Brian’s tenure of the education brief was characterised by the often uneasy Scottish introduction of New Labour policies - usually carried forward from the previous government. He trod the path of compromise and consensus with such circumspection that he runs no risk of being remembered as a radical reformer.

Fate did not deal him a favourable hand. Saddled with dinosaurial muscle-flexing in councils and unions, plus a devolution Bill to clog up parliamentary time, there was no initial high-profile platform from which to make his mark.

Sadly it did not take long to become clear that despite, for example, 1997‘s poor international showing in science and mathematics, Labour’s manifesto flagship policy was not in line for the same high-profile endorsement north of the border.

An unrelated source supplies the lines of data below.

Relaxed point defects in Ca2GaSe4 (P21/c)

Each is one defect in a periodic cell, named by the atoms that it adds and removes. Nearby atoms may have rearranged, and its site needn't be the most stable one. Unless it was free, the lattice is the bulk crystal's, which may come from another functional.

Ca in place of one Se atom (Ca33Ga16Se63, charge -1, atomic moments summing to 0.6 μB), relaxed in r2SCAN+rVV10:
112
Lattice="0 -11.8541 0 -12.449 0 0.0115 5.0983 0 -18.8845" pbc="T T T"
Se 0.151 -1.503 -18.455
Se 0.138 -7.423 -18.39
Se 3.679 -4.535 -18.436
Se 3.577 -10.386 -18.32
Ca 3.127 -1.554 -18.052
Ca 3.102 -7.425 -17.914
Ca 0.489 -4.465 -17.776
Ca 0.56 -10.439 -17.692
Ga -6.084 -7.207 -17.455
Ga -5.419 -0.988 -17.084
Ga -2.989 -9.79 -17.032
Ga -3.1 -3.968 -16.974
Se -3.317 -7.445 -16.891
Se -3.118 -1.559 -16.784
Se -5.308 -10.439 -16.575
Se -5.346 -4.721 -16.499
Se -7.397 -1.557 -16.016
Se 2.04 -5.984 -15.484
Se 1.857 -2.945 -15.478
Se -1.424 -10.396 -15.359
Se 2.09 -8.696 -15.429
Se 1.795 -0.327 -15.387
Se -1.477 -4.509 -15.326
Ca -8.058 -10.698 -15.129
Ca -7.927 -4.232 -15.139
Ca -0.713 -7.441 -15.044
Ca -5.355 -7.398 -14.751
Ca -0.792 -1.598 -14.796
Ca -3.982 -10.634 -13.541
Ca -3.979 -4.312 -13.477
Se -3.116 -7.479 -13.091
Se -6.612 -9.164 -13.003
Se -3.201 -1.535 -13.017
Ca 3.254 -7.458 -12.925
Se -6.661 -5.762 -12.93
Se -6.553 -2.805 -12.852
Ca 3.129 -1.575 -12.901
Se -6.568 -0.266 -12.865
Se 2.543 -10.467 -12.392
Se 2.544 -4.518 -12.315
Se 0.546 -7.493 -11.647
Se 0.513 -1.56 -11.602
Se -1.743 -10.397 -11.491
Se -1.726 -4.466 -11.474
Ga -1.721 -6.831 -11.278
Ga -1.767 -0.914 -11.253
Ga 0.598 -9.884 -11.227
Ga 0.608 -3.946 -11.154
Ca -5.289 -7.464 -10.641
Ca -7.842 -10.449 -10.448
Ca -7.842 -4.435 -10.39
Ca -5.245 -1.527 -10.426
Se -8.242 -7.439 -9.994
Se -8.303 -1.513 -9.929
Se -4.945 -10.392 -9.822
Se -4.947 -4.489 -9.828
Se -2.454 -7.378 -9.103
Se -2.441 -1.449 -9.043
Se 0.817 -10.319 -8.871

Over the past 15 months Labour’s national policies have dribbled in here via a series of low-profile announcements, giving some impression of lack of creative energy. Wilson awarded himself little chance to gain the edge of parental and public support in the continuing union skirmishes over such issues as target-setting and Higher Still.

Of course, the English context is different. But the contrast between the educational profile of the Dewar-Wilson ticket and the Blair-Blunkett agenda is indeed startling.

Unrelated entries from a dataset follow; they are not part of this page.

Relaxed structures from a DFT study of a Ga vacancy near the interface of Al2O3 on GaN(0001)

They can include metastable forms and reference structures, such as a clean host or a free molecule. Learned potentials proposed many of the starting structures, and made any amorphous part.

A periodic cell (Al52Ga74H4N75O79, charge +1), relaxed in r2SCAN:
284
Lattice="11.4785 0 0 -0.4415 11.47 0 -0.3313 -0.3754 23.6772" pbc="T T T"
N 7.858 5.504 0.04
N 0.788 10.088 0.028
N 8.729 2.461 0.097
N 2.52 4.017 0.075
N 10.947 4.793 0.12
N 6.955 8.556 0.146
N 6.526 0.172 0.214
N 0.33 1.692 0.176
N 4.743 6.27 0.164
N 3.895 9.367 0.188
N 1.674 7.066 0.258
N 10.042 7.835 0.296
N 9.146 10.888 0.275
Ga 5.152 1.488 0.658
Ga 2.159 2.202 0.673
Ga 10.463 3.015 0.745
Ga 7.346 3.743 0.66
Ga 4.307 4.475 0.745
Ga 2.534 10.631 0.736
Ga 8.285 0.732 0.824
Ga 1.215 5.246 0.801
Ga 9.572 6.007 0.804
Ga 6.549 6.754 0.767
Ga 3.474 7.575 0.812
Ga 0.337 8.365 0.836
Ga 5.66 9.829 0.816
Ga 10.959 11.336 0.775
Ga 8.675 9.083 0.876
N 5.176 1.448 2.649
N 2.122 2.217 2.636
N 10.487 2.978 2.699
N 7.384 3.737 2.662
N 4.303 4.498 2.71
N 6.525 6.791 2.731
N 2.522 10.627 2.707
N 10.942 11.377 2.718
N 8.265 0.69 2.75
N 1.214 5.266 2.752
N 9.611 6.016 2.762
N 3.426 7.563 2.752
N 0.348 8.344 2.777
N 8.712 9.09 2.8
N 5.634 9.853 2.754
Ga 6.487 0.183 3.347
Ga 3.424 0.944 3.321
Ga 0.365 1.71 3.278
Ga 8.706 2.479 3.331
Ga 5.633 3.218 3.32
Ga 2.547 3.984 3.349
Ga 10.932 4.742 3.387
Ga 7.833 5.502 3.351
Ga 4.757 6.28 3.353
Ga 1.663 7.051 3.392
Ga 10.052 7.81 3.384
Ga 6.945 8.573 3.398
Ga 3.852 9.359 3.36
Ga 0.779 10.127 3.409
Ga 9.159 10.89 3.361
N 0.391 1.72 5.206
N 6.479 0.169 5.295
N 3.416 0.947 5.28
N 8.715 2.449 5.286
N 5.643 3.225 5.288
N 2.546 3.998 5.319
N 7.85 5.516 5.31
N 4.759 6.299 5.311
N 1.65 7.047 5.342
N 10.055 7.809 5.336
N 6.957 8.593 5.347
N 3.838 9.352 5.309
N 9.155 10.891 5.309
N 10.932 4.714 5.38
N 0.741 10.146 5.385
Ga 11.346 0.006 5.906
Ga 8.237 0.666 5.937
Ga 5.171 1.447 5.935
Ga 2.112 2.212 5.943
Ga 10.505 2.885 5.883
Ga 7.412 3.732 5.927
Ga 4.324 4.508 5.917
Ga 6.533 6.798 5.943
Ga 3.421 7.568 5.946
Ga 8.743 9.104 5.947
Ga 1.225 5.262 5.978
Ga 9.61 6.024 5.952
Ga 0.335 8.341 6.016
Ga 5.602 9.861 5.952
Ga 2.527 10.643 5.983
N 10.931 0.622 7.745
N 10.483 2.228 7.759
N 8.134 0.621 7.889
N 5.174 1.473 7.885
N 2.167 2.226 7.926
N 7.463 3.723 7.886
N 4.351 4.525 7.868
N 9.595 6.017 7.915
N 6.572 6.813 7.893
N 3.438 7.56 7.9
N 0.316 8.159 7.906
N 8.79 9.144 7.91
N 5.61 9.842 7.903
N 2.696 10.69 7.871
N 1.254 5.235 7.966
Ga 8.675 2.344 8.522
Ga 5.662 3.236 8.493
Ga 4.794 6.313 8.489
Ga 6.991 8.621 8.508
Ga 6.424 0.163 8.554
Ga 3.453 0.924 8.603
Ga 2.636 3.988 8.565
Ga 7.845 5.511 8.565
Ga 1.706 7.115 8.602
Ga 10.08 7.861 8.602
Ga 3.824 9.347 8.556
Ga 9.105 10.954 8.557
Ga 10.998 5.05 8.683
Ga 0.591 1.683 8.801
N 5.661 3.25 10.416
N 4.804 6.324 10.412
N 7.017 8.665 10.439
N 6.489 0.235 10.503
N 8.763 2.439 10.454
N 2.642 3.964 10.527
N 7.832 5.522 10.522
N 3.864 9.365 10.495
N 9.234 10.895 10.495
N 3.418 0.922 10.558
N 10.907 4.74 10.559
N 1.717 7.014 10.579
N 10.08 7.739 10.55
N 0.406 1.649 10.703
N 0.816 9.992 10.864
Ga 7.414 3.708 11.047
Ga 1.284 5.205 11.042
Ga 10.481 2.919 11.144
Ga 4.425 4.56 11.076
Ga 6.533 6.87 11.071
Ga 3.51 7.581 11.108
Ga 8.795 9.113 11.094
Ga 5.649 9.906 11.061
Ga 8.278 0.659 11.172
Ga 5.175 1.52 11.172
Ga 2.572 10.609 11.241
Ga 2.204 2.218 11.298
Ga 9.526 6.028 11.304
Ga 0.349 8.198 11.296
Ga -0.518 11.281 11.285
H 8.34 0.595 12.702
O 6.617 7.379 12.831
O 4.821 1.956 12.926
O 7.334 3.366 12.866
O 4.797 4.781 12.915
O 1.092 5.028 12.852
O 3.902 7.492 12.903
O 9.104 8.968 12.92
O 5.378 9.968 12.879
O 1.85 2.478 13.102
O 10.39 3.011 13.066
O 9.05 6.126 13.146
O -0.223 10.727 13.097
O 2.607 10.871 13.136
O 0.228 7.836 13.203
Al 5.612 3.315 13.745
Al 8.167 7.679 13.673
Al 0.488 3.601 13.821
Al 5.326 8.353 13.817
Al 8.725 2.902 13.892
Al 4.041 6.049 13.937
Al 4.224 10.855 13.937
Al 0.843 6.369 13.975
Al 10.589 9.188 14.101
Al 1.17 11.177 14.341
Al 2.817 2.442 14.61
O 8.64 1.325 14.74
O -0.293 5.213 14.832
O 2.44 6.186 14.772
Al 9.341 5.73 14.937
O 6.985 8.611 14.856
O 5.507 0.483 15.01
O 4.116 3.63 15.005
O 4.288 9.401 14.981
O 0.388 0.811 15.14
O 5.108 6.842 15.064
O 9.659 7.626 15.106
O 6.651 2.982 15.223
O 8.984 4.005 15.194
O 0.719 9.657 15.241
O 9.447 10.244 15.214
O 2.993 0.787 15.284
Al 10.125 0.503 15.373
O 1.327 3.175 15.403
Al 7.009 1.174 15.591
O 7.542 5.936 15.655
Al 7.965 9.639 15.951
Al 6.516 7.312 16.139
Al 7.463 4.218 16.301
Al 4.481 0.847 16.513
Al 2.423 6.496 16.52
Al -0.156 5.045 16.64
O 7.248 11.096 16.551
Al 0.604 1.967 16.651
Al 4.353 3.98 16.741
Al 4.077 9.156 16.671
O 2.583 8.224 16.839
O 10.313 1.423 16.852
O 0.745 6.484 16.887
Al 0.984 9.125 16.899
O 9.735 5.821 16.958
Al 9.632 7.607 17.036
O 7.978 8.268 17.087
O 6.139 1.442 17.204
O 3.811 2.387 17.287
O 5.93 4.536 17.377
O 3.233 5.224 17.425
O 5.332 8.048 17.352
O 10.775 8.907 17.434
O -0.048 3.538 17.528
O 3.971 10.754 17.457
O 8.501 3.821 17.781
Al 9.564 2.465 18.036
Al 7.142 0.373 18.079
O 1.499 1.388 18.113
O 1.559 9.865 18.48
Al 9.058 5.361 18.702
O 8.487 1.194 18.76
Al 3.302 2.333 18.98
O 9.7 7.226 18.996
Al 5.07 7.679 19.069
Al 10.266 9.309 19.118
Al 1.524 -0.015 19.212
Al 5.892 4.648 19.21
O 5.9 10.796 19.246
O 2.123 3.682 19.348
O 8.673 10.124 19.347
O -0.637 11.023 19.311
Al 0.3 3.469 19.404
Al 2.922 5.325 19.379
O 4.644 6.016 19.43
O 3.743 8.815 19.416
Al 4.085 10.657 19.36
O 10.557 2.194 19.519
O 10.702 4.964 19.459
O 1.669 6.648 19.453
O 3.392 0.612 19.598
Al 9.853 0.501 19.68
O 4.802 3.282 19.671
O 7.534 5.218 19.709
Al 1.941 8.45 19.652
Al -0.196 6.672 19.82
O 6.499 8.094 19.936
Al 7.105 9.69 19.863
O 0.111 8.509 20.078
O 1.575 -0.277 21.135
O 6.721 2.09 21.334
O 0.529 3.627 21.317
O 3.037 5.143 21.301
O 3.972 10.624 21.32
O 9.311 0.629 21.411
O 3.394 2.293 21.546
O 5.802 4.778 21.53
O 2.035 8.652 21.47
Al 5.232 2.946 21.552
O 8.956 3.862 21.579
O 10.783 6.327 21.561
O 7.23 9.762 21.633
Al 3.16 0.461 21.669
Al 7.599 5.138 21.65
O 8.019 6.926 21.729
O 4.824 7.649 21.741
O 10.018 9.264 21.735
Al 0.47 9.593 21.758
Al 8.338 2.136 21.885
Al 2.228 3.652 21.865
Al 10.6 4.528 21.914
Al 6.626 8.072 21.884
Al 4.472 5.903 21.977
Al 3.658 9.008 22.011
Al 9.626 7.53 22.146
Al 8.754 10.477 22.135
H -0.026 1.295 22.832
H 6.224 -0.237 22.87
H 1.334 6.716 22.914
N 3.087 0.512 23.64
N 5.251 2.871 23.641

A periodic cell (Al52Ga74H4N75O79, charge +2, net moment 1 μB), relaxed in r2SCAN:
284
Lattice="11.4785 0 0 -0.4415 11.47 0 -0.3313 -0.3754 23.6772" pbc="T T T"
N 7.855 5.495 0.047
N 0.794 10.083 0.04
N 8.736 2.453 0.114
N 2.527 4.006 0.069
N 10.949 4.784 0.118
N 6.54 0.167 0.24
N 0.335 1.683 0.187
N 4.747 6.265 0.176
N 1.686 7.057 0.247
N 6.961 8.553 0.162
N 3.904 9.363 0.194
N 10.036 7.828 0.298
N 9.153 10.885 0.292
Ga 5.163 1.482 0.659
Ga 2.161 2.197 0.674
Ga 7.351 3.734 0.665
Ga 4.311 4.466 0.74
Ga 2.545 10.625 0.728
Ga 8.3 0.73 0.848
Ga 10.472 3.007 0.75
Ga 1.221 5.236 0.78
Ga 9.571 5.996 0.793
Ga 6.554 6.748 0.77
Ga 3.481 7.572 0.811
Ga 0.339 8.344 0.806
Ga 5.668 9.825 0.826
Ga 10.966 11.333 0.782
Ga 8.681 9.081 0.885
N 5.193 1.438 2.665
N 2.118 2.205 2.657
N 10.503 2.964 2.713
N 7.397 3.722 2.678
N 4.31 4.492 2.715
N 1.225 5.256 2.734
N 6.53 6.788 2.741
N 2.538 10.62 2.714
N 10.961 11.368 2.743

Parents in Scotland also identify with many of UK Labour’s concerns: phonics for early reading, mental arithmetic, setting, rigorous and compulsory teacher assessment, a leadership fast-track scheme, performance-related pay, master classes for gifted children, serious question marks over the old comprehensive certainties. Herein lies the nub of Scottish Labour’s educational problem and Helen Liddell’s challenge.

Perhaps the greatest divergence lies in southern acceptance of the value of published test results. Nothing in English education has done more for the underprivileged than the stark exposure of failing schools. By contrast no such concept upsets the Scottish education establishment more. Arguably, the English are coping more effectively and with less fuss with the thorny business of tackling value-added.

Instead, Scotland took a giant step away from opportunity for all with the extraordinarily damaging proposal that school targets - and therefore teachers’ expectations - should vary with geographical and social factors.

The minister was proud of Gaelic, nursery and early intervention innovations. But perhaps, as he departs the front-line fray against the Nats, he may just regret not having given Scotland an educational overview to mark his passage. It seems he always knew he wasn’t staying, but he could have left his mark with the vision thing.

Here are a few suggestions. Targets - a damp squib under Wilson. Some serious intention on lifelong learning. Action to empower the General Teaching Council to structure quality professional development, instead of backing down at the first fence of council outcry.

He could have tackled the flat career structure which resulted in unpromoted classroom teachers reaching the top of the scale before they are 30. He could have bitten the bullet of outmoded conditions of service which have so tied the hands of management and mitigated against children’s interests in the running of Scottish schools. He could even have acknowledged that paying peanuts may just attract monkeys.